Exhibit 10(iii)(A)1

AT&T SHORT TERM INCENTIVE PLAN

(as amended March 1994 and January 2004)

1.     PURPOSE. The purpose of the AT&T Short Term Incentive Plan (the “Plan”)
is to provide Officers of AT&T Corp. (the “Company”) and its Affiliates with
incentive compensation based upon the level of achievement of financial and
other performance criteria. The Plan will enhance the ability of the Company and
its Affiliates to attract individuals of exceptional managerial talent upon
whom, in large measure, the sustained progress, growth and profitability of the
Company depends.

2.     DEFINITIONS. As used in the Plan, the following terms shall have the
meanings set forth below:

           (a)        “Affiliate” shall mean (i) any Person that directly, or
through one or more intermediaries, controls, is controlled by, or is under
common control with, the Company or (ii)                any entity in which the
Company has a significant equity interest, as determined by the Committee.

(b)         “Award” shall mean a cash payment of incentive compensation pursuant
to this Plan.

(c)         “Board” shall mean the Board of Directors of the Company.

(d)         “Change in Control” shall have the same meaning assigned to that
term in the AT&T 2004 Long Term Incentive Program (the “2004 LTIP”), as may be
amended from time to time, and any successor thereto.

(e)         “Code” shall mean the Internal Revenue Code of 1986, as amended from
time to time, and any successor thereto.

(f)         “Committee” shall mean the Compensation and Employee Benefits
Committee of the Board, or any successor to such committee, which shall include
at least two directors each of whom is an Outside Director, and “independent”
within the meaning of the applicable rules and regulations of the Securities and
Exchange Commission and the New York Stock Exchange (or, in each case, any
successor provision or term).

(g)         “Covered Employee” shall mean, with respect to a Performance Year, a
Participant who is a “covered employee” within the meaning of Section 162(m) of
the Internal Revenue Code with respect to the tax year for which the Company and
its Affiliates will be entitled to an income tax deduction for Awards (that are
not deferred) payable with respect to such Performance Year.

EXERCISE REQUIREMENTS:
Using the AT&T Short Term Incentive Plan text, answer these questions.
(a) In which two months and years was the plan amended?
(b) What does the term "Award" mean in the plan?
(c) What is the smallest number of directors who are each an Outside Director and "independent" that the Committee must include?

DATASET CONTENT:

threshold is the least energy that an electron has to bring for the parts at rest, with no barrier or resonance calculated, and a negative one means that the step gives out energy. Single points in PySCF, in a triple-zeta basis with diffuse functions (quadruple zeta for CCSD(T)), on ωB97X-D3(BJ) structures, with a shared spin–orbit shift and, unless the value is vertical, zero-point energy. A member may never have been made. Thresholds of attachment aren't checked against measurements."], "members": [{"member": "e⁻ + ZrH4 → ZrH3⁻ + H (X = H)", "note": "The singlet of ZrH3⁻ lies too close to its triplet to be sure of its spin.", "ωB97M-V": 2.35, "PBE0-D3(BJ)": 2.16, "r²SCAN-D4": 2.16, "B2GP-PLYP-D3(BJ)": 2.37, "CCSD(T)": 2.37}, {"member": "e⁻ + ZrMe4 → ZrMe3⁻ + CH3 (X = Me)", "ωB97M-V": 2.78, "PBE0-D3(BJ)": 2.74, "r²SCAN-D4": 2.64, "B2GP-PLYP-D3(BJ)": 2.64, "CCSD(T)": 2.53}, {"member": "e⁻ + ZrEt4 → ZrEt3⁻ + C2H5 (X = Et)", "ωB97M-V": 2.53, "PBE0-D3(BJ)": 2.46, "r²SCAN-D4": 2.35, "B2GP-PLYP-D3(BJ)": 2.45}, {"member": "e⁻ + Zr(vinyl)4 → Zr(vinyl)3⁻ (rearranged) + C2H3 (X = vinyl, vinyl)", "note": "Zr(vinyl)3⁻ has 3 stretched or broken Zr–H bonds (2.92, 3.88, 4.15 Å). So this value isn't comparable with an intact ion's. The methods disagree on the spin of Zr(vinyl)3⁻: the triplet is lower in r²SCAN-D4, by up to 0.02 eV. The relaxed Zr(vinyl)3⁻ is taken as the singlet in every method.", "ωB97M-V": 2.9, "PBE0-D3(BJ)": 2.71, "r²SCAN-D4": 2.62, "B2GP-PLYP-D3(BJ)": 2.82}, {"member": "e⁻ + Zr(SiH3)4 → Zr(SiH3)3⁻ + SiH3 (X = SiH3, silyl)", "ωB97M-V": 0.19, "PBE0-D3(BJ)": 0.23, "r²SCAN-D4": 0.16, "B2GP-PLYP-D3(BJ)": 0.49, "CCSD(T)": 0.35}, {"member": "e⁻ + ZrF4 → ZrF3⁻ + F (X = F)", "ωB97M-V": 5.7, "PBE0-D3(BJ)": 5.68, "r²SCAN-D4": 5.88, "B2GP-PLYP-D3(BJ)": 5.69, "CCSD(T)": 5.63}, {"member": "e⁻ + ZrCl4 → ZrCl3⁻ + Cl (X = Cl)", "note": "The methods disagree on the spin of ZrCl3⁻: the triplet is lower in PBE0-D3(BJ), by up to 0.02 eV. The relaxed ZrCl3⁻ is taken as the singlet in every method. In the reference determinant of B2GP-PLYP-D3(BJ), ZrCl3⁻ is a mixture of spins (⟨S²⟩ is 0.62, against 0.00 for a pure singlet), which makes B2GP-PLYP-D3(BJ) less sure.", "ωB97M-V": 3.44, "PBE0-D3(BJ)": 3.57, "r²SCAN-D4": 3.66, "B2GP-PLYP-D3(BJ)": 3.63, "CCSD(T)": 3.43}, {"member": "e⁻ + ZrBr4 → ZrBr3⁻ + Br (X = Br)", "note": "The singlet of ZrBr3⁻ lies too close to its triplet to be sure of its spin.", "ωB97M-V": 2.51, "PBE0-D3(BJ)": 2.68, "r²SCAN-D4": 2.8, "B2GP-PLYP-D3(BJ)": 2.92, "CCSD(T)": 2.71}, {"member": "e⁻ + ZrI4 → ZrI3⁻ + I (X = I)", "note": "The singlet of ZrI3⁻ lies too close to its triplet to be sure of its spin.", "ωB97M-V": 1.29, "PBE0-D3(BJ)": 1.59, "r²SCAN-D4": 1.62, "B2GP-PLYP-D3(BJ)": 1.97, "CCSD(T)": 1.6}, {"member": "e⁻ + Zr(NCO)4 → Zr(NCO)3⁻ + NCO (X = NCO, isocyanato)", "note": "The methods disagree on the spin of Zr(NCO)3⁻: the triplet is lower in PBE0-D3(BJ), by up to 0.02 eV. The relaxed Zr(NCO)3⁻ is taken as the singlet in every method. In the reference determinant of B2GP-PLYP-D3(BJ), Zr(NCO)3⁻ is a mixture of spins (⟨S²⟩ is 0.61, against 0.00 for a pure singlet), which makes B2GP-PLYP-D3(BJ) less sure.", "ωB97M-V": 3.58, "PBE0-D3(BJ)": 3.71, "r²SCAN-D4": 3.68, "B2GP-PLYP-D3(BJ)": 3.89}, {"member": "e⁻ + Zr(NH2)4 → Zr(NH2)3⁻ + NH2 (X = NH2, amido)", "ωB97M-V": 4.19, "PBE0-D3(BJ)": 4.07, "r²SCAN-D4": 4.03, "B2GP-PLYP-D3(BJ)": 4.06, "CCSD(T)": 3.95}, {"member": "e⁻ + Zr(NHMe)4 → Zr(NHMe)3⁻ + NHMe (X = NHMe, methylamido)", "ωB97M-V": 3.84, "PBE0-D3(BJ)": 3.7, "r²SCAN-D4": 3.63, "B2GP-PLYP-D3(BJ)": 3.79}, {"member": "e⁻ + Zr(NMe2)4 → Zr(NMe2)3⁻ + NMe2 (X = NMe2, dimethylamido)", "ωB97M-V": 3.71, "PBE0-D3(BJ)": 3.56, "r²SCAN-D4": 3.45, "B2GP-PLYP-D3(BJ)": 3.67}, {"member": "e⁻ + Zr(NEtMe)4 → Zr(NEtMe)3⁻ + NEtMe (X = NEtMe, ethylmethylamido)", "ωB97M-V": 3.74, "PBE0-D3(BJ)": 3.6, "r²SCAN-D4": 3.45, "B2GP-PLYP-D3(BJ)": 3.73}, {"member": "e⁻ + Zr(OH)4 → Zr(OH)3⁻ + OH (X = OH, hydroxo)", "ωB97M-V": 5.16, "PBE0-D3(BJ)": 5.01, "r²SCAN-D4": 5.06, "B2GP-PLYP-D3(BJ)": 5.12, "CCSD(T)": 5.04}, {"member": "e⁻ + Zr(OMe)4 → Zr(OMe)3⁻ + OCH3 (X = OMe, methoxo)", "ωB97M-V": 4.56, "PBE0-D3(BJ)": 4.44, "r²SCAN-D4": 4.43, "B2GP-PLYP-D3(BJ)": 4.61}, {"member": "e⁻ + Zr(OEt)4 → Zr(OEt)3⁻ + OEt (X = OEt, ethoxo)", "note": "OEt keeps 1 imaginary mode, of up to 64i cm⁻¹, which pushing the atoms that way didn't remove.", "ωB97M-V": 4.55, "PBE0-D3(BJ)": 4.43, "r²SCAN-D4": 4.4, "B2GP-PLYP-D3(BJ)": 4.63}, {"member": "e⁻ + Zr(OiPr)4 → Zr(OiPr)3⁻ + OiPr (X = OiPr, isopropoxo)", "ωB97M-V": 4.67, "PBE0-D3(BJ)": 4.58, "r²SCAN-D4": 4.52, "B2GP-PLYP-D3(BJ)": 4.76}, {"member": "e⁻ + Zr(OtBu)4 → Zr(OtBu)3⁻ + OtBu (X = OtBu, tert-butoxo)", "ωB97M-V": 4.72, "PBE0-D3(BJ)": 4.64, "r²SCAN-D4": 4.56, "B2GP-PLYP-D3(BJ)": 4.83}, {"member": "e⁻ + Zr(SH)4 → Zr(SH)3⁻ (rearranged) + SH (X = SH, sulfanyl)", "note": "Zr(SH)3⁻ has 1 stretched or broken S–H bond (3.35 Å) and 1 new Zr–H contact at a bonding distance (1.89 Å). So this value isn't comparable with an intact ion's.", "ωB97M-V": 0.47, "PBE0-D3(BJ)": 0.59, "r²SCAN-D4": 0.53, "B2GP-PLYP-D3(BJ)": 0.5, "CCSD(T)": 0.37}, {"member": "e⁻ + Zr(SMe)4 → Zr(SMe)3⁻ + SMe (X = SMe, methanethiolato)", "ωB97M-V": 2.64, "PBE0-D3(BJ)": 2.63, "r²SCAN-D4": 2.6, "B2GP-PLYP-D3(BJ)": 2.94}], "agreement": {"margin": 0.05, "all methods": {"on_each_member's_sign": {"agree": 21, "disagree": 0}, "on_each_pair's_order": {"agree": 192, "disagree": 10, "too_close_to_tell": 8}}, "PBE0-D3(BJ) against ωB97M-V": {"on_each_member's_sign": {"agree": 21, "disagree": 0}, "on_each_pair's_order": {"agree": 198, "disagree": 2, "too_close_to_tell": 10}, "mean_difference": -0.0352, "mean_absolute_difference_as_percent_of_the_mean_size": 3.6, "mean_absolute_difference_in_changes_between_members_as_percent_of_their_mean_size": 9.0}, "r²SCAN-D4 against ωB97M-V": {"on_each_member's_sign": {"agree": 21, "disagree": 0}, "on_each_pair's_order": {"agree": 193, "disagree": 7, "too_close_to_tell": 10}, "mean_difference": -0.0614, "mean_absolute_difference_as_percent_of_the_mean_size": 5.3, "mean_absolute_difference_in_changes_between_members_as_percent_of_their_mean_size": 12.5}, "B2GP-PLYP-D3(BJ) against ωB97M-V": {"on_each_member's_sign": {"agree": 21, "disagree": 0}, "on_each_pair's_order": {"agree": 196, "disagree": 7, "too_close_to_tell": 7}, "mean_difference": 0.0948, "mean_absolute_difference_as_percent_of_the_mean_size": 4.5, "mean_absolute_difference_in_changes_between_members_as_percent_of_their_mean_size": 13.3}, "CCSD(T) against ωB97M-V": {"on_each_member's_sign": {"agree": 10, "disagree": 0}, "on_each_pair's_order": {"agree": 43, "disagree": 1, "too_close_to_tell": 1}, "mean_difference": -0.01, "mean_absolute_difference_as_percent_of_the_mean_size": 5.3, "mean_absolute_difference_in_changes_between_members_as_percent_of_their_mean_size": 9.9}}}]}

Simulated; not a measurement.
{"subject": "Diffusion of one Ag adatom on one layer of pseudomorphic Ag on Pt(111)", "series": ["Adatoms on one layer of pseudomorphic Ag on Pt(111), in which the adatom changes", "Ag adatoms on Pt(111), with a pseudomorphic cap beneath them, in which the cap changes"], "substrate": "The cell has Ag₁₆Pt₄₈ and one adatom, in 11.08 × 11.08 Å at 60°, and is 22.3 Å high. It was cut from the fcc crystal (a = 3.918 Å in PBEsol), with close-packed rows along x, and its lowest 32 atoms are held. The added element's arrangement is a chosen model, begun on the sites that continue the metal's own stacking, and wasn't compared with others, such as mixed, clustered or misfitted ones. The clean slab was relaxed in each semilocal method, also from one random shake, which found nothing lower by over 0.02 eV. No other reconstruction was tried, whatever the real face does.", "method": {"PBEsol": "Plane-wave PAW in the DFT code, with a cutoff of 420 eV (the middle of a smooth one), 3 × 3 k-points centred on Γ, Gaussian smearing of 0.15 eV extrapolated to zero, and a dipole correction. Sites and saddles were run without spin, unless a test of each found a lower magnetic state. Each site and saddle is converged to 0.03 eV/Å on DFT's own forces, and each saddle's DFT curvature along its path is negative or nearly zero, unless a doubt says otherwise. Forces had an SCF tolerance of 1e-6 eV an atom, which is looser than the default. Each energy had the default, and the program's search for lower electronic states. In a magnetic slab that search keeps the order of the slab's moments.", "r²SCAN+rVV10": "Converged in the same way at its own lattice constant (+0.2%), with a cutoff of 570 eV. Its points began at PBEsol's, and it had no search of its own for other sites or paths.", "RPBE": "Converged in the same way at its own lattice constant (+1.9%), with a cutoff of 420 eV. Its points began at PBEsol's, and it had no search of its own for other sites or paths.", "search": "The learned potential PET-MAD-S v1.6.0, corrected to this case's 9 PBEsol points, proposed the structures. From 6 unlike places it found 2 sites and traced 1 path between sites, and 4 exchanges with one surface atom, of which DFT followed the lowest if it came within about 0.6 eV of the hops. Every energy here is DFT's, but which sites a saddle joins, and the stability of each point in other directions, rest on that corrected potential.", "left_out": "The energies have no zero-point or thermal part, and no spin–orbit coupling. The cell is neutral, and the surface has no defects but those named."}, "known_errors": ["No measurement on a strained, capped, alloyed or partly covered metal was compared. Against 84 (of 87, as 1 gave no value and 2 had not ended) measured barriers on flat faces, mostly of metals, r²SCAN+rVV10's median error is 28% (0.08 eV), more often too high than too low, which misses our mark of 20%. Between cases that share an adatom or a substrate and differ by over 0.1 eV, it has the right order in 159 of 176 pairs, with a mean error of 48% of the mean difference. The measurements have errors too, and those of different laboratories sometimes differ severalfold. On the 64 that all three have, the median errors are 26% in r²SCAN+rVV10, 27% in PBEsol and 19% in RPBE.", "Against 26 measured adsorption energies of metal atoms, nearly all on metals, r²SCAN+rVV10's median error is 26% (0.53 eV; always guessing the measured median gives 15%), and it binds too strongly in 21. That misses our mark of 10%.", "A harder search from other starts, begun on another potential, was made for 23 random cases of this sort (1 slower one had not ended, and may do worse). It changed none of 30 barriers by over 0.03 eV, and 2 more had a value in only one of the searches. Rearranged structures are only met by chance, and it met one over 0.1 eV below the usual search's lowest in 1 of those cases. In one its lowest site was 1.6 eV (20%) higher.", "In 15 random cases on flat metals, two more layers with a finer k-mesh and more vacuum changed barriers by a mean of 0.01 eV (2% of their mean size) and at most 0.03 eV, and adsorption energies by a mean of 0.04 eV (1% or less of their mean size) and at most 0.14 eV. In 1 case the larger cell gave no barrier. In one more the two cells' lowest sites were unlike structures, 2.8 eV apart.", "In 11 random cases on flat metals, a wider cell changed barriers by a mean of 0.01 eV (3% of their mean size) and at most 0.07 eV, and adsorption energies by a mean of 0.04 eV (1% of their mean size) and at most 0.11 eV. In one more the two cells' lowest sites were unlike structures, 1.1 eV apart."], "meanings": "An adsorption energy is from the clean slab and the free atom, and is negative where the atom binds. A barrier for hopping is the highest saddle on the lowest route that was found from the adatom's lowest site to a copy of it, less that site's energy. A structure counts as rearranged, and not as a site, if an atom of the slab has left its place, or if the adatom lies over 2 Å below where it would touch the slab from above (by covalent radii).", "doubts": ["Some of these results are doubtful; see the notes after them."], "energies_eV": {"barrier for hopping, in the easiest direction": {"PBEsol": 0.062, "r²SCAN+rVV10": 0.055, "RPBE": 0.04}, "adsorption energy": {"PBEsol": -2.486, "r²SCAN+rVV10": -2.572, "RPBE": -1.672}}, "agreement_between_methods": ["The barrier for hopping spans 0.022 eV among these 3 methods, or 42% of their mean size.", "The adsorption energy spans 0.900 eV among these 3 methods, or 40% of their mean size.", "They agree on the sign of each energy that more than one of them gives."], "rates_per_second": {"about": "At 25, 100, 250 and 400 °C, for crossing one copy of that saddle from the site that its barrier counts from, by transition-state theory with no tunnelling or recrossing. Every method takes PBEsol's prefactors, which treat the adatom alone, on a held slab, as a quantum harmonic oscillator. The prefactors haven't been checked against measurements, and an error of 0.1 eV in a barrier changes a rate 49-fold at 25 °C and 5.6-fold at 400 °C.", "hopping, in the easiest direction": {"prefactor": "1.3e12, 1.3e12, 1.3e12, 1.3e12 (from vibrations of 1.7, 1.7 and 4.0 THz at the site, and 2.3 and 4.0 THz across the saddle)", "note": "The barrier is under 3 kT from 25 °C in PBEsol, r²SCAN+rVV10 and RPBE. The motion is then no longer by separate hops, and the rate is only a scale.", "PBEsol": "1.2e11, 1.9e11, 3.3e11, 4.5e11", "r²SCAN+rVV10": "1.5e11, 2.4e11, 3.9e11, 5.1e11", "RPBE": "2.8e11, 3.8e11, 5.4e11, 6.6e11", "fastest_over_slowest": "2.4, 2, 1.6, 1.5"}}, "routes_in_PBEsol": {"barrier for hopping, in the easiest direction": "Routes of this height span the whole plane. On the corrected potential one of them has 2 moves, of 1.6 and 1.6 Å, and advances by (1.4, -2.4) Å."}, "sites_and_saddles_in_PBEsol": {"lowest site": {"place": "an fcc hollow (above no atom of the second layer)", "nearest_neighbours_A": "2 Ag at 2.69, 1 Ag at 2.70", "height_over_the_clean_slab's_outermost_atom_A": 2.13, "most_displaced_atom_of_the_slab": "Ag, by 0.03 Å", "adatom's_Bader_charge_e": 0.07, "adatom's_Hirshfeld_moment_muB": 0.0, "change_in_the_work_function_eV": -0.33, "atoms_around_the_adatom_A": "Ag 0.00 0.00 0.00; Ag 0.00 1.62 -2.15; Ag -1.40 -0.81 -2.15; Ag 1.41 -0.81 -2.15; Ag -2.77 1.60 -2.11; Ag 2.77 1.60 -2.11; Ag 0.00 -3.20 -2.11"}, "saddle of the hop": {"energy_over_the_lowest_site_eV": 0.062, "place": "a bridge", "nearest_neighbours_A": "2 Ag at 2.64, 1 Ag at 3.11, 1 Ag at 3.14", "height_over_the_clean_slab's_outermost_atom_A": 2.14, "most_displaced_atom_of_the_slab": "Ag, by 0.09 Å", "adatom's_Bader_charge_e": 0.07, "adatom's_Hirshfeld_moment_muB": 0.0, "change_in_the_work_function_eV": -0.33, "rough_curvature_along_the_path_eV_per_A2": -0.4, "adatom's_share_of_that_motion": 0.97, "atoms_around_the_adatom_A": "Ag 0.00 0.00 0.00; Ag -1.43 0.02 -2.21; Ag 1.43 0.02 -2.21; Ag 0.00 -2.34 -2.05; Ag 0.00 2.38 -2.05; Ag -2.78 -2.39 -2.12; Ag 2.78 -2.39 -2.12; Ag -2.78 2.43 -2.13; Ag 2.78 2.43 -2.13"}, "other site 1": {"energy_over_the_lowest_site_eV": 0.008, "place": "an hcp hollow (above an atom of the second layer)", "nearest_neighbours_A": "3 Ag at 2.70", "height_over_the_clean_slab's_outermost_atom_A": 2.14, "most_displaced_atom_of_the_slab": "Pt, by 0.03 Å", "adatom's_Bader_charge_e": 0.07, "adatom's_Hirshfeld_moment_muB": 0.0, "change_in_the_work_function_eV": -0.33, "atoms_around_the_adatom_A": "Ag 0.00 0.00 0.00; Ag 1.40 0.80 -2.16; Ag -1.40 0.80 -2.16; Ag 0.00 -1.62 -2.16; Ag 0.00 3.19 -2.12; Ag -2.77 -1.60 -2.12; Ag 2.77 -1.60 -2.12"}}, "clean_surface": {"work_function_eV": {"PBEsol": 4.84, "r²SCAN+rVV10": 4.78, "RPBE": 4.47}, "top_layer's_d_band_centre_from_the_Fermi_level_eV": {"PBEsol": {"Ag": -3.89}}, "largest_Hirshfeld_moment_of_an_atom_muB": {"PBEsol": 0.0, "r²SCAN+rVV10": 0.28, "RPBE": 0.0}}, "free_atom": {"moment_muB": {"PBEsol": 1.0, "r²SCAN+rVV10": 1.0, "RPBE": 1.0}}, "notes_on_the_results": {"doubts": ["The clean slab is magnetic in r²SCAN+rVV10 (up to 0.28 μB on an atom), but not in PBEsol and RPBE. That magnetism may be an error of the functional, which its values then carry."]}, "run_times": ["r²SCAN+rVV10 relaxation of a bulk metal in the DFT code (1 atoms): 10 s on 8 vCPUs (AMD EPYC).", "r²SCAN+rVV10 relaxation of a clean slab (64 atoms): 1,528 s on 16 vCPUs (AMD EPYC).", "PBEsol relaxation of a bulk metal in the DFT code (1 atoms): 7 s on 8 vCPUs (AMD EPYC).", "PBEsol relaxation of a clean slab, 2 runs (64 atoms): 36 to 201 s each on 16 vCPUs (AMD EPYC).", "search for sites and paths on the learned potential PET-MAD-S v1.6.0 (65 atoms): 212 s on 8 vCPUs (AMD EPYC).", "PBEsol single points that steer the search in the DFT code, 2 runs (65 atoms): 23 to 81 s each on 16 vCPUs (AMD EPYC).", "search for sites and paths on the learned potential PET-MAD-S v1.6.0, corrected to the DFT points so far, 4 runs (65 atoms): 63 to 157 s each on 8 vCPUs (AMD EPYC, Intel Xeon).", "PBEsol points that settle a minimum, and its search for lower states, in the DFT code, 2 runs (65 atoms): 194 to 199 s each on 16 vCPUs (AMD EPYC).", "PBEsol points that settle a saddle, and its search for lower states, in the DFT code (65 atoms): 203 s on 16 vCPUs (AMD EPYC).", "PBEsol single point of a clean slab, with the search for lower states, in the DFT code (64 atoms): 176 s on 16 vCPUs (AMD EPYC).", "PBEsol states of a free atom in the DFT code (1 atoms): 9 s on 8 vCPUs (AMD EPYC).", "PBEsol single points for the adatom's vibrations in the DFT code, 2 runs (65 atoms): 103 to 149 s each on 16 vCPUs (AMD EPYC).", "r²SCAN+rVV10 single point of a clean slab, with the search for lower states, in the DFT code (64 atoms): 510 s on 16 vCPUs (AMD EPYC).", "r²SCAN+rVV10 states of a free atom in the DFT code (1 atoms): 38 s on 8 vCPUs (AMD EPYC).", "r²SCAN+rVV10 points that settle a minimum, and its search for lower states, in the DFT code, 2 runs (65 atoms): 459 to 576 s each on 16 vCPUs (AMD EPYC).", "r²SCAN+rVV10 points that settle a saddle, and its search for lower states, in the DFT code (65 atoms): 476 s on 16 vCPUs (AMD EPYC).", "RPBE relaxation of a bulk metal in the DFT code (1 atoms): 8 s on 8 vCPUs (AMD EPYC).", "RPBE relaxation of a clean slab, 2 runs (64 atoms): 39 to 215 s each on 16 vCPUs (AMD EPYC).", "RPBE single point of a clean slab, with the search for lower states, in the DFT code (64 atoms): 204 s on 16 vCPUs (AMD EPYC).", "RPBE states of a free atom in the DFT code (1 atoms): 10 s on 8 vCPUs (AMD EPYC).", "RPBE points that settle a minimum, and its search for lower states, in the DFT code, 2 runs (65 atoms): 189 to 227 s each on 16 vCPUs (AMD EPYC).", "RPBE points that settle a saddle, and its search for lower states, in the DFT code (65 atoms): 213 s on 16 vCPUs (AMD EPYC)."]}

TASK ANSWER:
(a) March 1994 and January 2004.
(b) A cash payment of incentive compensation pursuant to the plan.
(c) Two.